::: Document excerpt :::
The general manager of the countrys second largest brewery concern, Tony Desmet of Prague Breweries, has been replaced by Vincent Lefere last year in November. In turn, Desmet moved up within Interbrew, which owns Prague Breweries, to the position of vice president. Lefere, a 52 year old lawyer, studied law at a university in Belgian Lovani. However, he is not so drawn to justice and himself admits that he has always been more interested in business. He got on board at Interbrew in 1990, becoming the general manager of its Romanian branch some eight years later. Besides a wife and three sons, Lefere has many hobbies, some of which include classical literature, tennis and recreational running.
EURO: When Interbrew took over Prague Breweries, your predecessor had to overcome a crisis which the group had found itself in under the previous management of Bass. What are your goals?
LEFÉRE: After a complicated period, the situation has dramatically improved for the better. We restructured the groups basic capital, which we first reduced so we could later increase it by three billion CZK. Thanks to this, higher sales and a more productive output, we managed to reduce our losses in 2001 by almost 80% and, after last year, we should manage to get back into the black. Therefore, I see my goal, thanks also to the good foundation laid for me by my predecessor, to gradually increase revenues, increase our market share and inevitably our profits.
EURO: Prague Breweries presently maintains about a fourteen percent market share. What market share would you like to attain during your role here?
:::
:: What is expected ::
Using the Prague Breweries interview, explain in one to three sentences how the group managed to cut its losses in 2001 by almost 80%.
::: Given information :::
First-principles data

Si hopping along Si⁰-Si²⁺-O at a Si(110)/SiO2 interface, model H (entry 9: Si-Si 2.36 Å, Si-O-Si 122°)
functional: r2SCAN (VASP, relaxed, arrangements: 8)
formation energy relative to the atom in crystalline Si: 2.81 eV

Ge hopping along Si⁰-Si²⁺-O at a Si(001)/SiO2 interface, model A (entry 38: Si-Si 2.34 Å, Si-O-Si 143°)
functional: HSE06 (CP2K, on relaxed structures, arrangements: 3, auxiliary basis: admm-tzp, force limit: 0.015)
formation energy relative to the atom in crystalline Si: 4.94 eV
:::
:: Result of this exercise ::
The group restructured its basic capital, first reducing it so that it could later be increased by three billion CZK. This, together with higher sales and a more productive output, allowed it to cut its losses in 2001 by almost 80%.